Instructions to follow: Please list every malware variation that is mentioned by name in the excerpt on point of sale security.

Bower explains that ‘proven methods' are available to neutralise this data from breaches either at the card reader, at the POS, in person, or via web booking platforms.

“Risks of theft from point of sale (POS) malware is totally avoidable. The good news is that savvy merchants are already tackling this risk and giving the malware nothing to steal through solutions that also have a dramatic cost reducing benefit to PCI compliance. Encrypting the data in the card reading terminal ahead of the POS eliminates the exposure of live information in vulnerable POS systems. If it's GammaPOS, Abaddon, Dexter or other variations of malware designed to steal clear data in memory from POS applications, resulting in the loss of magstripe data, EMV card data or other sensitive data exposed at the point of sale, the attackers get only useless encrypted data."

Will Culbert, manager of solutions engineering at Bomgar, says that keeping all POS terminals secure and up to date is essential; the challenge here is how this can be done effectively remotely. Managing, updating and troubleshooting these systems across tens or even hundreds of locations means that remote access is essential.

“The issue isn't the technology itself, it's more a case of poor management of the technology, if it is managed at all,” said Culbert. “Locking down remote access so that only a sanctioned tool can get access can help protect against attack. At the same time, disallowing other protocols from running should also help stop attacks. For example, if you standardise on RDP, then why would UDP access in or out be required?”

Culbert concludes that it is worth knowing who is allowed access to these kinds of devices. “Employ the rule of least privilege to ensure users only have access to the systems and devices they need. This is particularly important if you allow third parties access to the POS devices for support purposes. Many retailers outsource their IT support, so keeping track of this is vital to ensure security,” he said.

Data excerpts:
Computed values

DFT-PBE run on hcp iron finished: lowest optical phonon at the zone centre (negative if imaginary) = 254.2 cm⁻¹
DFT-r2SCAN run on ZrAl2SrO6 (R32) finished: lattice constant a = 5.262 Å, lattice constant c = 12.78 Å, density = 5.343 g/cm³, mean distance to the nearest neighbour = 1.958 Å
PET-OMat-S (machine-learned potential) run on Zr3Si3N8 (R3) finished: formation energy = -1.2 eV/atom
DFT (LDA) run on SnCdLi2S4 (Pmn21) finished: hole mass (harmonic mean over directions) = 0.714 m_e
DFT-PBEsol run on rocksalt yttrium antimonide (remark: without LO-TO splitting) finished: highest zone-center phonon frequency = 170 cm-1
DFT-PBE run on HZO (Pc), uniaxial [100] strain of +0.5% finished: longest distance from Zr to its first shell of neighbours = 2.295 Å, mean transverse strain = -0.135 %
DFT-r2SCAN run on MoTiSi (P-62m) finished: theoretical band gap = 0.0 eV
EAM (force field) run on W3Ag (P2/m) (remark: without LO-TO splitting) finished: highest zone-center phonon frequency = 220 cm-1
PW91 run on Ba2HfTaO6 (P4/mmm) finished: theoretical band gap = 0.0 eV
DFT-PBEsol run on NiPtV (C2/c), (001) in-plane biaxial strain of +1.2% finished: density of states within about 0.2 eV of the Fermi level = 0.782 states/eV per atom, energy relative to the unstrained cell = 5.545 meV/atom, mean in-plane stress, positive in tension = 5.836 GPa
DFT (LDA) run on CdZnSn2O6 (R3) finished: elastic Debye temperature = 388.1 K
BLYP run on La2Sb (I4/mmm), (001) in-plane biaxial strain of +1% finished: density of states within about 0.2 eV of the Fermi level = 1.444 states/eV per atom
DFT-PBE run on MoHfN2 (P-3m1), (0001) in-plane biaxial strain of -3% finished: density of states within about 0.2 eV of the Fermi level = 0.237 states/eV per atom, energy relative to the unstrained cell = 37.02 meV/atom, mean in-plane stress, positive in tension = -18.69 GPa
WC run on ThGeSe (I4/mmm) (remark: doubtful) finished: density of states within about 0.2 eV of the Fermi level = 0.184 states/eV per atom
DFT-HSE06 run on Co3MnLi4O8 (R-3m), (0001) in-plane biaxial strain of -2% finished: largest spin moment on one atom = 1.920 μB
PBE0@PBE run on SnZn2GeO6 (R3) finished: theoretical smallest direct gap = 4.183 eV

First-principles data

[PBEsol on r²SCAN+rVV10 geometries] free-standing HfO2 slab (parent phase: tetragonal P42/nmc, orientation: (100), cation layers: 8), 3 adsorbed H2O per face per 37 Å² surface unit cell, indices based on a 3.6 × 3.6 × 5.2 Å unit cell (remark: not checked against measurements): bulk energy of the parent phase with respect to monoclinic P21/c bulk = 134.8 meV per cation
[PBEsol on r²SCAN+rVV10 geometries] a free-standing (011) film of 8 cation layers cut from polar orthorhombic (Pca21) ZrO2, polar axis c, with 3 HF taken up on each face per 38 Å² cell (remark: not checked against measurements): bulk energy of the parent phase with respect to monoclinic P21/c bulk = 52.3 meV per cation
[PBEsol on r²SCAN+rVV10 geometries] free-standing Hf0.5Zr0.5O2 slab (parent phase: tetragonal P42/nmc, orientation: (101), cation layers: 8), indexed with a = 3.6 Å, b = 3.6 Å, c = 5.2 Å, Hf and Zr on alternating planes, each surface with 4 × (2 F in place of one O) per 45 Å² (remark: not checked against measurements): bulk energy of the parent phase with respect to monoclinic P21/c bulk = 106.6 meV per cation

DFT results

formula, symmetry, case, functional, remark, result, measured
HfZnMgO₄, Cm, -, r²SCAN, doubtful: two programs disagree under PBEsol, refractive index at 193 nm 2.466, -
Al₇N₅P₂, I4̄m2, -, r²SCAN, -, formation energy from the elements -1.2 eV atom⁻¹, -
AlCr₂VB₄, Pmmm, -, MS1, -, theoretical band gap Eg 0.0 eV, -
IrTa₂Ge₂, P4/mbm, -, r²SCAN, -, electronic density of states near the Fermi level (within about 0.2 eV) 0.737 states/eV per atom, -
Ga₂U, P6/mmm, -, GGA-PBEsol, doubtful: the cell's symmetry or starting geometry may have kept it from a lower structure, formation energy from the elements -0.1 eV atom⁻¹, "formation enthalpy = -121 kJ/mol (give or take 0.062, at 298 K, by liquid gallium solution calorimetry)"
P₄SeO₇, P1̄, at p = 8 GPa, rev-vdW-DF2, -, longest O bond length in the first coordination shell 1.727 Å; ΔV/V -21.74 %, -
GaAlZr₆N₂, Amm2, -, GGA-PBEsol, -, formation energy from the elements -1.1 eV atom⁻¹, -
Ca₂SrBaAs₂O, I4mm, -, GGA-PBEsol, -, harmonic mean of the directional hole effective masses 0.243 m0, -
AgNi₃Al₄, P4̄m2, +0.8% [001] uniaxial strain, SCAN+rVV10, -, electronic density of states near the Fermi level (within about 0.2 eV) 0.326 states/eV per atom, -
Ti4NbN4, I4/m, -, HSE, -, formation energy from the elements -1.6 eV atom⁻¹, -
Nb6Mg3Ag, Amm2, -, DFT-LDA, -, electronic density of states near the Fermi level (within about 0.2 eV) 0.752 states/eV per atom, -
Nb6WSi, Pm-3, -, r²SCAN, -, ν_VRH 0.321; polycrystalline P-wave velocity 5.709 km/s; shear sound speed (polycrystalline) 2.934 km/s; elastic-constant Debye temperature TD 379.4 K, -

Simulation summary

DFT (r2SCAN) run on tetragonal Cr2Rh3Zn (space group No. 123) finished: bulk modulus B0 = 194 GPa
PET-OMAD-S (machine-learned potential) run on orthorhombic TiTaMo2 (space group No. 63) finished: bulk modulus B0 = 186 GPa
PET-OMat-S (machine-learned potential) run on ZrTiCuAu3 (space group Imm2) finished: bulk modulus B0 = 140 GPa
r2SCAN+D3(BJ) run on Hf4SeSTe6 (space group P3m1) finished: bulk modulus B0 = 27 GPa
PET-MAD-S 1.6+D3(BJ) (machine-learned potential) run on chalcopyrite In0.5Ga0.5Sb finished: bulk modulus B0 = 47 GPa
PET-OMat-S (machine-learned potential) run on tetragonal Sc3VRu4 (space group No. 123) finished: bulk modulus B0 = 157 GPa
DFT (r2SCAN) run on Fe5Pd (space group P2/m) finished: bulk modulus B0 = 173 GPa
PET-OMat-S (machine-learned potential) run on tetragonal Hf4VN4 (space group No. 87) finished: bulk modulus B0 = 211 GPa
DFT (PBEsol) run on tetragonal Hf2TiNbN4 (space group No. 119) finished: bulk modulus B0 = 295 GPa
MACE-MPA-0 (machine-learned potential) run on NaBaSrO6I (space group F-43m) finished: bulk modulus B0 = 78 GPa
rigid-ion Morse (force field) run on SnSiO4 (space group P63mc) finished: bulk modulus B0 = 98 GPa
PET-OMat-S (machine-learned potential) run on orthorhombic Cd3HgSe2S2 (space group No. 38) finished: bulk modulus B0 = 48 GPa
PET-OMAD-S (machine-learned potential) run on Cs2ZnCdAs2 (space group P-4m2) finished: bulk modulus B0 = 21 GPa
DFT (PBEsol) run on hexagonal Ba2Ag3In6 (space group No. 189) finished: bulk modulus B0 = 48 GPa
MACE-MPA-0 (machine-learned potential) run on orthorhombic HfGeO4 (space group No. 18) finished: bulk modulus B0 = 185 GPa; vs experiment: HfGeO4 (I41/a): bulk modulus = 242 GPa (high-pressure angle-dispersive powder X-ray diffraction)
PET-OMat-S (machine-learned potential) run on hexagonal TaCu2 (space group No. 191) finished: bulk modulus B0 = 170 GPa
DFT (PBEsol) run on rhombohedral CoCu4 (space group No. 166) finished: bulk modulus B0 = 181 GPa
SevenNet-0+D3(BJ) (machine-learned potential) run on Ba3HfSn2O9 (space group P-3m1) finished: bulk modulus B0 = 148 GPa
MACE-MPA-0 (machine-learned potential) run on orthorhombic BaGa2Te4 (space group No. 66) finished: bulk modulus B0 = 19 GPa
MACE-MPA-0 (machine-learned potential) run on orthorhombic Pd5Ni4 (space group No. 71) finished: bulk modulus B0 = 171 GPa
DFT (PBEsol) run on tetragonal LaFeIrSi2 (space group No. 119) finished: bulk modulus B0 = 146 GPa
PET-OMat-S (machine-learned potential) run on Zr4InSiC2 (space group P-6m2) finished: bulk modulus B0 = 123 GPa
PET-OMat-S (machine-learned potential) run on orthorhombic Co3NiCu3 (space group No. 44) finished: bulk modulus B0 = 170 GPa
DFT (PBEsol) run on rhombohedral CaFe2BiO6 (space group No. 146) (remark: doubtful) finished: bulk modulus B0 = 146 GPa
Calculated properties

Task: estimate the DFT (LDA) result for a neutral I interstitial in KGeO6I [P312] (54-atom cell) (remark: doubtful: the moment doesn't fit the electron count, so bands are partly filled on this k-mesh).
Answer: total spin magnetic moment of the cell 0.704 μ_B and highest spin magnetic moment among all atomic sites 0.078 μ_B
First-principles data

compound	theory	remark	ρ₀λ product (constant mean free path approximation) [×10⁻¹⁶ Ω m²]
B2 TiRe	TASK	not checked against measurements	6.24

crystal & symmetry & functional & mean atomic volume [Å³/atom] \\
\hline
C2H6N10S2 & P-1 & PET-OMat-S+D3(BJ) (machine-learned potential) & 10.6 \\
Crystal & Space group & System & Method & γ$_{surf}$ [J/m^2] \\
\hline
WPb$_2$ & #180 & (0001) surface, t$_{film}$ = 7.6 Å & GGA-PBE & 0.59 \\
Simulation summary

We ran RPBE on the (010) facet of Pb6S5Se (C2/m) (12.6 Å thin film) and found that its E_vac − E_CBM is 3.3 eV.
We ran DFT-PBEsol on the (100) facet of HfTiO4 (I-4m2) (3.9 Å thin film) and found that its E_vac − E_CBM is 3.5 eV.
We ran DFT (r2SCAN) on the (001) facet of Si (C2/m) (hydrogen-terminated film, 11.1 Å thick) and found that its E_vac − E_CBM is 3.8 eV.
When a two-dimensional crystal of PbS is calculated with DFT-PBEsol, the E_vac − E_CBM is 3.0 eV.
r2SCAN run on Ca4Pd4ZnCd (C2/m, #12) (remark: without LO-TO splitting) finished: highest Γ-point phonon frequency = 214 cm-1
SevenNet-0+D3(BJ) (machine-learned potential) run on Rb2AgTlI4 (P2/m) (remark: without LO-TO splitting) finished: highest Γ-point phonon frequency = 93 cm-1
HSE12 run on AgPt (P4/nmm, #129), at the lattice parameters of RuPt (remark: without LO-TO splitting) finished: highest Γ-point phonon frequency = 257 cm-1
PBEsol run on V3Re (P4/mmm, #123) (remark: without LO-TO splitting) finished: highest Γ-point phonon frequency = 338 cm-1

Computed values

crystal	space group	case	functional	remark	result
cubic AgPtW6	Pm-3	-	PET-OMat-S (machine-learned potential)	-	bulk modulus B0 258 GPa
monoclinic ZrSi3O8	P2/m	-	DFT (LDA)	doubtful	static relative permittivity 17
orthorhombic Al3PAs2	Imm2	-	DFT (PBE)	-	bulk modulus B0 72 GPa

Output: GammaPOS, Abaddon and Dexter